If you'll notice, Brady doesn't make these plays in garbage time--he makes them when they matter, when, with surgical precision, he can use them to cut out the other team's heart.
Witness also the play that is sure to make Sportscenter: At the opening of the second half, Brady fumbled the snap, and then tripped over his own feet, falling right on his ass for a seven-yard loss.
Or, actually, he sat up and lobbed the ball to Patrick Pass near the left sideline, making it a seven-yard gain instead, and then, shrugging and laughing, drove down to score on the Patriots' first possession.
Name another quarterback who could ever--ever--do that. Make such a jaw-dropping play and get up chuckling...perform such effortless magic.
But magic can't be quantified. It can't be analyzed or broken down on talk radio. If there's anything to be learned from Brady, it's that there will always be those who refuse to believe what's happening before their very eyes.
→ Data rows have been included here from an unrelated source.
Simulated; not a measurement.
{"series": "Mn on Si's site in different crystals, at a charge of 0, as a scatterer of heat", "what_changes": "the host, in order of its own conductivity", "about": "These values are gathered from the members' own records, and the series may have further members that aren't given here. A pair of members is compared in the methods that have both. The methods disagree on it if two put it in opposite orders, each by more than any stated margin, and it's otherwise too close to tell if one is within that margin. Signs are counted likewise. A percentage is null where the mean size is within the margin. Agreement between methods doesn't show that they're right.", "quantities": [{"quantity": "the thermal resistivity that 1e20 defects per cm³ add at 300 K, in m K/kW", "methods_and_checks": ["Each value is from VASP's force constants in that method, our T-matrix for one defect, and phono3py's Boltzmann equation. HSE06 and PBEsol take part of their force constants from r²SCAN, so the three aren't independent. Scattering by free carriers is left out, and for dopants that give them the measured added resistivity is typically four times r²SCAN's. For other impurities r²SCAN's is typically off by a factor of 1.6, either way. Both missed our pass mark of 1.5. Defects nearly always lower the conductivity, so the tally of signs says little here."], "members": [{"member": "ordered SiGe", "note": "It's rough in every method, for a reason that its own record gives.", "r²SCAN": 27.1, "HSE06": 24.9, "PBEsol": 29.8}, {"member": "Si", "note": "It's rough in every method, for a reason that its own record gives.", "r²SCAN": 19.6, "HSE06": 16.4, "PBEsol": 28.7}], "agreement": {"all methods": {"on_each_member's_sign": {"agree": 2, "disagree": 0}, "on_each_pair's_order": {"agree": 1, "disagree": 0}}, "HSE06 against r²SCAN": {"on_each_member's_sign": {"agree": 2, "disagree": 0}, "on_each_pair's_order": {"agree": 1, "disagree": 0}, "mean_difference": -2.7, "mean_absolute_difference_as_percent_of_the_mean_size": 11.6, "mean_absolute_difference_in_changes_between_members_as_percent_of_their_mean_size": 13.3}, "PBEsol against r²SCAN": {"on_each_member's_sign": {"agree": 2, "disagree": 0}, "on_each_pair's_order": {"agree": 1, "disagree": 0}, "mean_difference": 5.9, "mean_absolute_difference_as_percent_of_the_mean_size": 25.3, "mean_absolute_difference_in_changes_between_members_as_percent_of_their_mean_size": 85.3}}}, {"quantity": "the fall in the conductivity, as a mean over directions, at 300 K with 1e20 defects per cm³, in per cent", "methods_and_checks": ["Each value is from VASP's force constants in that method, our T-matrix for one defect, and phono3py's Boltzmann equation. HSE06 and PBEsol take part of their force constants from r²SCAN, so the three aren't independent. Scattering by free carriers is left out, and for dopants that give them the measured added resistivity is typically four times r²SCAN's. For other impurities r²SCAN's is typically off by a factor of 1.6, either way. Both missed our pass mark of 1.5. Defects nearly always lower the conductivity, so the tally of signs says little here."], "members": [{"member": "ordered SiGe", "note": "It's rough in every method, for a reason that its own record gives.", "r²SCAN": 77.6, "HSE06": 76.8, "PBEsol": 76.4}, {"member": "Si", "note": "It's rough in every method, for a reason that its own record gives.", "r²SCAN": 76.3, "HSE06": 74.0, "PBEsol": 79.1}], "agreement": {"margin": 1.0, "all methods": {"on_each_member's_sign": {"agree": 2, "disagree": 0}, "on_each_pair's_order": {"agree": 0, "disagree": 1}}, "HSE06 against r²SCAN": {"on_each_member's_sign": {"agree": 2, "disagree": 0}, "on_each_pair's_order": {"agree": 1, "disagree": 0}, "mean_difference": -1.55, "mean_absolute_difference_as_percent_of_the_mean_size": 2.0, "mean_absolute_difference_in_changes_between_members_as_percent_of_their_mean_size": 115.4}, "PBEsol against r²SCAN": {"on_each_member's_sign": {"agree": 2, "disagree": 0}, "on_each_pair's_order": {"agree": 0, "disagree": 1}, "mean_difference": 0.8, "mean_absolute_difference_as_percent_of_the_mean_size": 2.6, "mean_absolute_difference_in_changes_between_members_as_percent_of_their_mean_size": 307.7}}}, {"quantity": "the guest's mean stiffness against being moved alone, as a change in per cent from that of the atom that it replaces", "methods_and_checks": ["Each value is from VASP's force constants in that method, our T-matrix for one defect, and phono3py's Boltzmann equation. HSE06 and PBEsol take part of their force constants from r²SCAN, so the three aren't independent. Scattering by free carriers is left out, and for dopants that give them the measured added resistivity is typically four times r²SCAN's. For other impurities r²SCAN's is typically off by a factor of 1.6, either way. Both missed our pass mark of 1.5."], "members": [{"member": "ordered SiGe", "note": "It's rough in every method, for a reason that its own record gives.", "r²SCAN": -31.0, "HSE06": -40.0, "PBEsol": -22.0}, {"member": "Si", "note": "It's rough in every method, for a reason that its own record gives.", "r²SCAN": -33.0, "HSE06": -43.0, "PBEsol": -26.0}], "agreement": {"margin": 2.0, "all methods": {"on_each_member's_sign": {"agree": 2, "disagree": 0}, "on_each_pair's_order": {"agree": 0, "disagree": 0, "too_close_to_tell": 1}}, "HSE06 against r²SCAN": {"on_each_member's_sign": {"agree": 2, "disagree": 0}, "on_each_pair's_order": {"agree": 0, "disagree": 0, "too_close_to_tell": 1}, "mean_difference": -9.5, "mean_absolute_difference_as_percent_of_the_mean_size": 29.7, "mean_absolute_difference_in_changes_between_members_as_percent_of_their_mean_size": null}, "PBEsol against r²SCAN": {"on_each_member's_sign": {"agree": 2, "disagree": 0}, "on_each_pair's_order": {"agree": 0, "disagree": 0, "too_close_to_tell": 1}, "mean_difference": 8.0, "mean_absolute_difference_as_percent_of_the_mean_size": 25.0, "mean_absolute_difference_in_changes_between_members_as_percent_of_their_mean_size": null}}}]}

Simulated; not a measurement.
{"formula": "Ti2O3", "space_group": "R-3c", "property": "relaxed structure and ground state", "method": {"name": "LAK", "program": "VASP 6.6.1", "in_general": "The crystal is relaxed with density functional theory in VASP, a plane-wave PAW code, using LAK, a meta-GGA functional, with spin. DFT starts from a learned potential's guess (PET-MAD or PET-OMat) where that lies near the starting structure, and from the starting structure too where the guess goes far. A few collinear magnetic orders are tried wherever a moment survives, and the relaxation keeps the starting symmetry unless such an order lowers it. All this is at 0 K, for perfectly ordered crystals, without zero-point energy, spin–orbit coupling, a Hubbard U or long-range dispersion forces. VASP gives the energies, forces and stresses, and our own optimiser moves the atoms and the cell, with the stress corrected for the finite cutoff.", "caveats": ["The ground state's runs didn't search the filling of the open d or f shell, so a state of lower energy, perhaps with a gap, may have been missed."]}, "structure": {"cell": {"a": 5.162, "c": 13.794}, "sites": [["Ti", "12c", 0, 0, 0.1552], ["O", "18e", 0.3142, 0, 0.25]], "relaxed_in": "LAK", "starting_structure": "a measured one from the Crystallography Open Database", "before_relaxation": {"space_group": "R-3c", "cell": {"a": 5.149, "c": 13.642}, "sites": [["Ti", "12c", 0, 0, 0.155], ["O", "18e", 0.317, 0, 0.25]]}}, "values": {"volume_Å3_per_atom": 10.61, "density_g_per_cm3": 4.5, "formation_energy_eV_per_atom": -3.157, "band_gap_eV": 0.0, "magnetic_order": "antiferromagnetic", "net_spin_moment_μB_per_formula_unit": 0.0, "largest_atomic_spin_moment_μB": 0.3}, "measured": ["Measured at an unlisted temperature: a = 5.149 Å and c = 13.642 Å (Zeitschrift für Kristallographie 117, 235, 1962; COD 9008082). The relaxed volume is 1.6% larger. In the measured cell, the relaxed fractional coordinates put every atom within 0.02 Å of its measured place."], "notes_on_the_results": {"notes": ["Relaxed Ti₂O₃: space group R-3c, 10 atoms in the primitive cell, 10.61 Å³ per atom, 4.50 g/cm³", "Neighbours: Ti has 6 O (3 at 2.03 and 3 at 2.08 Å) [TiO₆ octahedron, angles 85 to 98°]. O has 4 Ti (2 at 2.03 and 2 at 2.08 Å). The shortest Ti–Ti distance is 2.62 Å.", "Formation energy: −3.157 eV per atom, from ω-Ti (space group P6/mmm, ferrimagnetic in LAK, unlike the real metal; LAK puts this form 16 meV per atom lower than hcp Ti) and O₂ molecules.", "Magnetism: undecided, since the lowest states are too close to rank with confidence. The results here are for one of them, which is antiferromagnetic, with no net moment. Spins are opposed in all of the Ti–Ti pairs at 2.62 Å and in 1/3 at 3.00 Å. The moments within atomic spheres, whose radii are about 0.4 of each atom's shortest bond and so grow with it, are Ti ±0.30 μB.", "This is the lowest state found from ten collinear starts. On the structure relaxed from parallel spins, rougher runs with fewer k-points give the states these energies in meV per Ti, by the share of Ti–Ti pairs that are opposed: this order (all at 2.58 Å, 1/3 at 2.99 Å and 2/3 at 3.76 Å), −2.3; all at 2.58 Å, 2/3 at 2.99 Å and 1/3 at 3.76 Å, −1.5; no moments, 0. With each relaxed and with the full k-points, this state lies 3.2 meV per Ti below the state without moments.", "This order strains the crystal by up to 0.2%, which is averaged out in the structure above.", "Band gap (LAK): none, as the valence and conduction bands overlap, by at least 0.17 eV. The density of states at the Fermi level, averaged over about 0.1 eV, is 0.11 per eV per atom."]}, "run_times": {"this_calculation": ["VASP, LAK single point, 9 runs (10 atoms): from 82 s (128 k-points, light settings) to 4.8 min (448 k-points) on 4 vCPUs, summing to 26 min.", "VASP, LAK single point, 5 runs (20 atoms, spin-polarised): from 5.3 min (64 k-points, light settings) to 23 min (224 k-points) on 16 vCPUs, summing to 46 min.", "The learned potential PET-OMat, finite-difference Hessian to precondition DFT's relaxation, 3 runs: from 9 s (20 atoms) to 13 s (10 atoms) on 4 vCPUs (AMD EPYC), summing to 32 s.", "VASP, LAK relaxation, 2 runs: 3.1 min (10 atoms, 6×6×6 k-mesh, 4 steps) and 44 min (20 atoms, 96 k-points, spin-polarised, 5 steps) on 16 vCPUs (AMD EPYC).", "VASP, LAK relaxation (20 atoms, 224 k-points, spin-polarised, 3 steps): 52 min on 32 vCPUs (AMD EPYC).", "VASP, LAK single point with band energies (20 atoms, 224 k-points, bands at 236 k-points, spin-polarised): 49 min on 32 vCPUs (AMD EPYC).", "Together these used 81 vCPU-hours."]}}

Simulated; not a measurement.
{"formula": "HfO2", "space_group": "Pbca", "property": "point defect", "of": {"defect": "Sc on Hf's site"}, "method": {"name": "HSE06 supercell at one k-point, with the atoms relaxed from where r²SCAN left them after a search in PBEsol, and corrected for its size, with r²SCAN's changes of energy in a larger supercell of 192 atoms", "program": "VASP 6.6.1, with our DFT code for the band gap and the permittivities, and pydefect 0.10.1 for the correction", "known_error": "Only two deep acceptors' levels were checked, which were 0.06 and 0.13 eV deeper than measured; it binds localised holes less deeply than our study in r²SCAN, by up to 2 eV in the widest gaps; those tests had no larger supercell and no relaxation in the hybrid."}, "notes": ["Charges from +1 to −1 were calculated, in a supercell of 96 atoms whose images lie 10.5 Å apart. There, at one mean-value k-point, away from Γ, VASP relaxed 24 defect structures with PBEsol, and then, with r²SCAN, the best at each charge that the defect held. A relaxation stops, often at its first step in the second functional, once it is predicted to gain under 4 meV more in the first or 8 meV in the second, and that gain is counted. One that runs out of steps may have up to 50 meV left. The size correction (after Kumagai and Oba) uses a static permittivity of 19 to 23 by axis.", "Where Sc has a partly filled d or f shell, its levels are less sure, since its starting structures and spins are r²SCAN's, and a hybrid too can misplace such a shell.", "This Sc has no valence electron left to give once the defect's charge is −1, so at +1 the further holes are on the host's atoms, some of which may have formed a new bond. Only the nearest neighbours are listed, so longer bonds may be left out.", "The remaining notes are on the crystal's structure and ground state.", "The measured crystal that matches it was made under high pressure, and may be only metastable at normal pressure.", "A real form can lie above another if it is made at high pressure or temperature. DFT can also misrank two forms, as r²SCAN puts rutile above anatase, and hcp Co above bcc.", "The gap in r²SCAN is typically 20 to 30% too narrow, by our tests."], "caution": "Some of these results are doubtful; see the notes after them.", "structure": {"cell": {"a": 5.063, "b": 10.012, "c": 5.23}, "sites": [["Hf", "8c", 0.2453, 0.1155, 0.0351], ["O", "8c", 0.0023, 0.0229, 0.7385], ["O", "8c", 0.1275, 0.7102, 0.3742]], "relaxed_in": "r²SCAN", "starting_structure": "a measured one from the Crystallography Open Database"}, "values": {"host_band_gap_eV": 5.97, "stable_charges": [1, -1], "transition_levels": [{"charges": "+1/-1", "above_valence_band_eV": 1.06, "below_conduction_band_eV": 4.91}]}, "ground_state": {"method": "r²SCAN", "program": "our DFT code", "energy_above_hull_meV_per_atom": 15, "magnetic_order": "none"}, "notes_on_the_results": {"notes": ["VASP then relaxed the perfect cell and four of the defect's structures in HSE06, on the same lattice. The perfect cell's atoms moved by up to 0.01 Å, which gained 0.01 eV, and the defect's structures were given the same moves beforehand. The valence-band top is the perfect cell's highest level, moved by r²SCAN's step from its k-point to the true top, and the gap of 6.0 eV is HSE06's by our DFT code. These values leave out spin–orbit coupling, which hardly changes the ground state's gap.", "With r²SCAN, VASP also relaxed the states that are stable or nearly so in a larger supercell, of 192 atoms whose images lie 14.2 Å apart, and corrected them likewise. That changed their energies by −0.02 eV at +1, 0.00 eV at 0 and 0.00 eV at −1. HSE06 wasn't run in that cell, and its energies at those charges are given the same changes.", "As the Fermi level rises through the gap, the defect's charge goes from +1 to −1. (+1/−1) lies 1.06 eV above the valence-band top and 4.91 eV below the conduction-band bottom. It takes more than one electron at once (negative U), and there the charge 0 lies 0.31 eV higher.", "Counting from the valence-band top, the study from r²SCAN's energies, in the same gap, has (+1/0) unsettled at 0.84 eV; (0/−1) at 0.97 eV. That study's energy at a charge of 0 isn't plain r²SCAN's, whose self-interaction tends to spread a carrier. The trapped hole's energy is taken from its orbital, as calculated in the same structure without that carrier.", "At a charge of −1, it has 7 O at 2.07 to 2.25 Å, where Hf had 7 O at 2.04 to 2.21 Å. At a charge of +1, it has 7 O at 2.06 to 2.25 Å, where Hf had 7 O at 2.04 to 2.21 Å, and lies 0.3 Å off the site, and one O atom has moved 0.9 Å off its site.", "The defect's own relaxation in HSE06 gained 0.04 eV at +1, 0.01 eV at 0 and 0.01 eV at −1. With self-interaction taken out, the study in r²SCAN traps a hole 0.97 eV from the valence-band top, at a charge of 0. Methods can differ by half an eV or more on such a carrier, even on one structure.", "The following capture's numbers are only for information, and aren't settled, since one of its two states isn't counted as stable. At a charge of 0 the defect can capture an electron from the conduction-band bottom, which frees 5.21 eV. The atoms then move, by 2.9 amu^½ Å in mass-weighted distance, and give 1.36 eV to phonons, so the emission peaks at 3.86 eV. Of that relaxation, 0.33 eV is the correction for the cell's size, mostly for the ions' polarisation beyond it. The motion and its forces are only those within the cell. By the forces that set off that motion, the phonons' mean energy is 52 meV, and so the Huang–Rhys factor is 26. That makes the band 0.63 eV wide at half its height in the cold, and 0.72 eV at 300 K. The two states' parabolas cross 2.7 eV up, which is the classical barrier to capture without light. Any error in HSE06's gap passes into these energies. This capture is at the level (0/−1), 0.76 eV above the valence-band top and 5.21 eV below the conduction-band bottom. That isn't among the levels above, since the state at a charge of 0 misses being stable by 0.31 eV where it comes nearest. In that state, with one unpaired electron and 73% of the atoms' spin on one O, it has 7 O at 2.13 to 2.20 Å, where Hf had 7 O at 2.04 to 2.21 Å.", "HSE06 often makes so wide a gap too narrow, by a few tenths of an eV or, in the widest, by over 2 eV, so levels may lie further from one edge or both than is given, and one just inside the true gap may be missed.", "The remaining notes are on the crystal's structure and ground state.", "The crystal lies 15 meV per atom above another structure of this formula, a measured one (COD 1528988) in space group P2_1/c."]}, "run_times": {"this_property": ["Our DFT code, r²SCAN single point (24 atoms, 48 k-points): 27 s on 4 vCPUs (AMD EPYC 7R43).", "Our DFT code, HSE06 single point with band energies (24 atoms, 18 k-points, bands at 8 k-points): 4.3 min on 16 vCPUs (Intel Xeon).", "Our DFT code, r²SCAN single point with band energies (24 atoms, 64 k-points, bands at 4 k-points): 20 s on 4 vCPUs (AMD EPYC).", "Our DFT code, r²SCAN DFPT Γ-point phonons, permittivity and Born charges with their ground state (24 atoms, 48 k-points, further k-points of its own for the field's response): 2.5 min on 4 vCPUs (AMD EPYC 9R05).", "pydefect, finite-size charge corrections, 39 runs: 2 to 4 s each on 4 vCPUs, summing to 1.9 min.", "Its runs, timed or not, include those on the perfect crystal, and the semilocal search for the defect's structures."]}}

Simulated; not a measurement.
{"formula": "Rb3Tl4Cl8", "space_group": "C2/m", "property": "orbital make-up of the electronic states", "method": {"name": "r²SCAN+rVV10, with Löwdin's projections of the states", "program": "our DFT code", "known_error": "In our tests on 61 crystals, our DFT code and VASP agreed within 0.05 eV on a centre and 1 point on a share nine times in ten, but another choice of orbitals often changes a share by 10 to 60% of itself, and typically moves a centre by 0.1 eV, or by 0.3 for an early metal's d and 0.7 for a metal's p."}, "notes": ["Our DFT code projects the states on free atoms' orbitals, made orthogonal by Löwdin's method, and our own script averages over energy, so counts and shares are approximate.", "A shell's centre is the mean energy of the middle 80% of its filled states, over all its element's atoms, and its marks are the means around their 10% and 90% points. Its count includes its share of the bonds, so a formally empty shell has one too.", "Energies are from the valence-band top, and states are counted down to −17 eV. A shell may have gaps between its marks, so its centre is a mean and needn't be a level. Weight in a distant band can pull a mark far out, and the centre too.", "The shares of the highest filled and the lowest empty state are means over any states that are degenerate with them. Those within 0.3 eV can differ, since a flatter band nearby can outweigh that state.", "The rest of the states lies in shells that aren't named, such as most elements' outer s, or in no orbital, as between the atoms. Most metals' empty p shells aren't projected on, so their neighbours' counts and shares take in part of that weight.", "These states are calculated without spin–orbit coupling, which would split Rb 4p and Tl 6p.", "The remaining notes are on the crystal's structure and ground state.", "r²SCAN+rVV10 can choose the wrong magnetic order, or give one to a crystal that really has none."], "caution": "The crystal's structure or ground state is in some doubt; see the notes after the results.", "values": {"filled_shells": {"Rb 4p": {"electrons_per_atom": 6.0, "centre_eV": -9.93, "lower_mark_eV": -10.0, "upper_mark_eV": -9.8}, "Tl 6s": {"electrons_per_atom": 1.8, "centre_eV": -4.01, "lower_mark_eV": -5.5, "upper_mark_eV": -0.8}, "Tl 6p": {"electrons_per_atom": 0.8, "centre_eV": null, "lower_mark_eV": null, "upper_mark_eV": -2.3}, "Cl 3p": {"electrons_per_atom": 5.6, "centre_eV": -2.43, "lower_mark_eV": -3.7, "upper_mark_eV": -1.6}}, "shares_within_0.3_eV_of_the_valence_band_top_percent": {"Cl 3p": 57, "Tl 6s": 39, "the rest": 4}, "shares_within_0.3_eV_of_the_conduction_band_bottom_percent": {"Cl 3p": 54, "Tl 6s": 42, "the rest": 4}, "shares_of_the_highest_filled_state_percent": {"Cl 3p": 58, "Tl 6s": 39, "the rest": 3}, "shares_of_the_lowest_empty_state_percent": {"Cl 3p": 53, "Tl 6s": 42, "the rest": 5}}, "structure": {"cell": {"a": 12.821, "b": 12.836, "c": 9.004, "beta": 134.54}, "sites": [["Rb", "2a", 0, 0, 0], ["Rb", "4f", 0.25, 0.25, 0.5], ["Tl", "2b", 0, 0.5, 0], ["Tl", "2d", 0, 0.5, 0.5], ["Tl", "4e", 0.25, 0.25, 0], ["Cl", "4g", 0, 0.2515, 0], ["Cl", "4h", 0, 0.2771, 0.5], ["Cl", "4i", 0.2776, 0, 0.0525], ["Cl", "4i", 0.2802, 0, 0.5038]], "relaxed_in": "r²SCAN+rVV10", "starting_structure": "a calculated one from the Alexandria database"}, "ground_state": {"method": "r²SCAN+rVV10", "program": "our DFT code", "energy_above_hull_meV_per_atom": 79, "magnetic_order": "antiferromagnetic"}, "notes_on_the_results": {"notes": ["Part of Tl 6p lies far down, among the s bands, which pull its lower mark down to −14.8 eV, and can pull its centre too, which comes out at −5.35 eV, so neither is given as a value.", "The highest energy at which Rb 4p holds most of the states is −9.77 eV, and the next band begins 4.00 eV above that.", "The remaining notes are on the crystal's structure and ground state.", "The ground state's band edges weren't searched for again with spin–orbit coupling, so its gap with that may be too wide.", "In r²SCAN+rVV10, a gap as narrow as this crystal's is often half the real one, or less."]}, "run_times": {"this_property": ["Our DFT code, r²SCAN+rVV10 single point with density of states (30 atoms, 48 k-points, 180-point k-mesh for the density of states, spin-polarised): 5.2 min on 16 vCPUs (Intel Xeon)."]}}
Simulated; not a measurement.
{"formula": "Y3Ag2Zn7", "space_group": "R-3m", "property": "optical response and colour of a metal", "method": {"name": "r²SCAN", "program": "dft", "known_error": "In our tests on 21 metals, its reflectance near 633 nm missed the measured one by 4 percentage points in the median, but by 19 to 28 in copper, TiN and AuAl₂, and in an earlier test by 38 in VN."}, "notes": ["The spectrum is that of independent particles, without local fields or spin–orbit coupling. The free electrons' damping isn't calculated, but taken as 0.1 eV. The transitions between bands are smeared by 0.1 eV, and their lifetimes, which would smooth peaks and dips, are left out.", "A reflectance is a flat surface's at normal incidence, and the colour is that of its mirror reflection in daylight. They and ε are means over polarisations. The film is free-standing and has that mean ε, and the sunlight is AM1.5G. The sphere is far smaller than the wavelength, and a value for a range is a mean over photon energy. The dip is the lowest clear local minimum from 390 to 750 nm, and its place is only rough.", "The lowest plasmon is taken as the first energy at which ε₁ rises through zero with an ε₂ under 2, or under 5 if that zero is sharp. The strongest peak of energy loss can lie far higher. Over 8 eV ε₁ often grazes zero, so the plasmon can be many eV wide, and another zero could have counted. Its energy hasn't been tested against measurement."], "structure": {"cell": {"a": 5.411, "c": 26.126}, "sites": [["Y", "3a", 0, 0, 0], ["Y", "6c", 0, 0, 0.1411], ["Ag", "6c", 0, 0, 0.3348], ["Zn", "3b", 0, 0, 0.5], ["Zn", "18h", 0.1636, 0.8364, 0.2489]], "relaxed_in": "r²SCAN", "starting_structure": "a calculated one from the Alexandria database"}, "values": {"unscreened_plasma_energy_of_free_electrons_eV": 4.58, "least_unscreened_plasma_energy_over_polarisations_eV": 4.05, "polarisation_of_plasmon_and_onset": "across c", "lowest_plasmon_eV": 12.03, "interband_onset_eV": null, "reflectance_percent": {"450 nm": 33, "550 nm": 53, "633 nm": 70, "650 nm": 71}, "permittivity_at_633_nm": {"ε1": -9.7, "ε2": 7.9}, "dip_in_reflectance": {"wavelength_nm": 440, "reflectance_percent": 33}, "interband_ε2": {"0.5 eV": 119, "0.75 eV": 68, "1 eV": 34, "1.25 eV": 22, "1.5 eV": 14, "2 eV": 7.3, "3 eV": 9.5, "5 eV": 8.6}, "plasmonic_quality_−ε1/ε2_at_633_nm": 1.2, "colour_CIELAB": {"L*": 79, "a*": 7, "b*": 23, "C*": 24}, "sunlight_absorbed_by_an_opaque_piece_percent": 32, "daylight_through_a_10_nm_film_percent": 49, "width_of_hyperbolic_range_eV": 0.0, "absorption_of_a_small_sphere_in_water_um2_per_um3": {"400 to 700 nm": 27, "700 to 1350 nm": 3.8}, "mean_interband_ε2_from_800_to_2500_nm": 46}, "ground_state": {"method": "r²SCAN", "program": "dft", "energy_above_hull_meV_per_atom": 49, "magnetic_order": "none"}, "notes_on_the_results": {"notes": ["The free electrons' plasma energy is 4.58 eV (4.8 across c and 4.0 along c). The plasmon is given for light polarised across c, where the crystal conducts best. That polarisation's ε₁ first rises through zero at 2.54 eV, but with an ε₂ of 7.0 that is too damped to count as a plasmon. The lowest zero that is sharp, or has little loss, is the plasmon at 12.03 eV.", "Up to 8 eV, the mean ε₂ of the transitions between bands has a local peak of 12 at 3.4 eV. For light polarised across c, the ε₂ of the transitions between bands is already over 1 at 0.3 eV, the lowest energy that is looked at, so no onset is given. A clear window, in which it stays under 1 just above the plasmon, is looked for only where the plasmon lies under 5 eV.", "At 633 nm, depending on the polarisation, it reflects 68% across c and 73% along c, a contrast of 5 points.", "Between 0.5 and 5 eV, a small sphere of it in water absorbs with its most prominent peak at 2.36 eV, where its cross-section for each volume is 39 μm² per μm³ and ε is −4.2 + 6.1i for the polarisation that absorbs most. By 5 eV that cross-section has risen further, to 63. The sphere's plasmon needs ε₁ near −3.5 and a small ε₂.", "From 3.47 eV to 3.96 eV, ε₁ is negative for one polarisation and positive for another, and that is the widest of several such stretches. But to count as hyperbolic it has to be larger in size than ε₂ in both, and no such range is 0.05 eV wide. Within that stretch it comes nearest at 3.60 eV, where ε is −0.78 + 12i across c and 0.55 + 11i along c."]}, "run_times": {"this_property": ["r²SCAN single point with independent-particle optics (12 atoms, 256 k-points, 161 bands, k·p interpolation between the k-points): 2.0 min on 4 vCPUs (AMD EPYC)."]}}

As part of his nomination for Sports Illustrated's Sportsman of the Year a few weeks ago (a recognition for which he might have been a strong contender if not overshadowed by the miraculous Red Sox), Bill Belichik and teammates, along with Brady himself, were interviewed for a FOX sports special announcing the nominees and the winner. One segment for each nominee asked colleagues to describe them in a single word.
Bill Belichik looked directly into the camera. He thought for a moment, as is his habit. Then, finally, he said decisively, "tough."
Sounds simple enough. Brady is precisely the quarterback for Belichik's system--namely one that can take a punishing hit, first and foremost, and not only find his way back to the correct sideline but also leave it again with the correct play call for the next snap. It takes a tough man to do that.
But if you think about it for a moment, there are many more meanings, many more statements about Brady in that single word. He's physically resilient, but don't forget the mental side. Forget pressure. Forget hype. Brady covers his ears in a roaring away stadium, and calmly makes the call.
It goes further. Brady's tough to beat. He's tough on his opponents. He's tough for the haters to trap in one criticism.
Brady can't throw the long ball. Brady can't function without brainwashing from Belichik. Brady can't remain consistent. Brady can't handle the hype. Brady can't run. Brady can't possibly be who he appears to be.
Brady looks up from the seat of his pants on the field, while Patrick Pass sprints away with the ball several yards down. He looks up with a bemused expression, as if to his critics, as if to say, "Tough."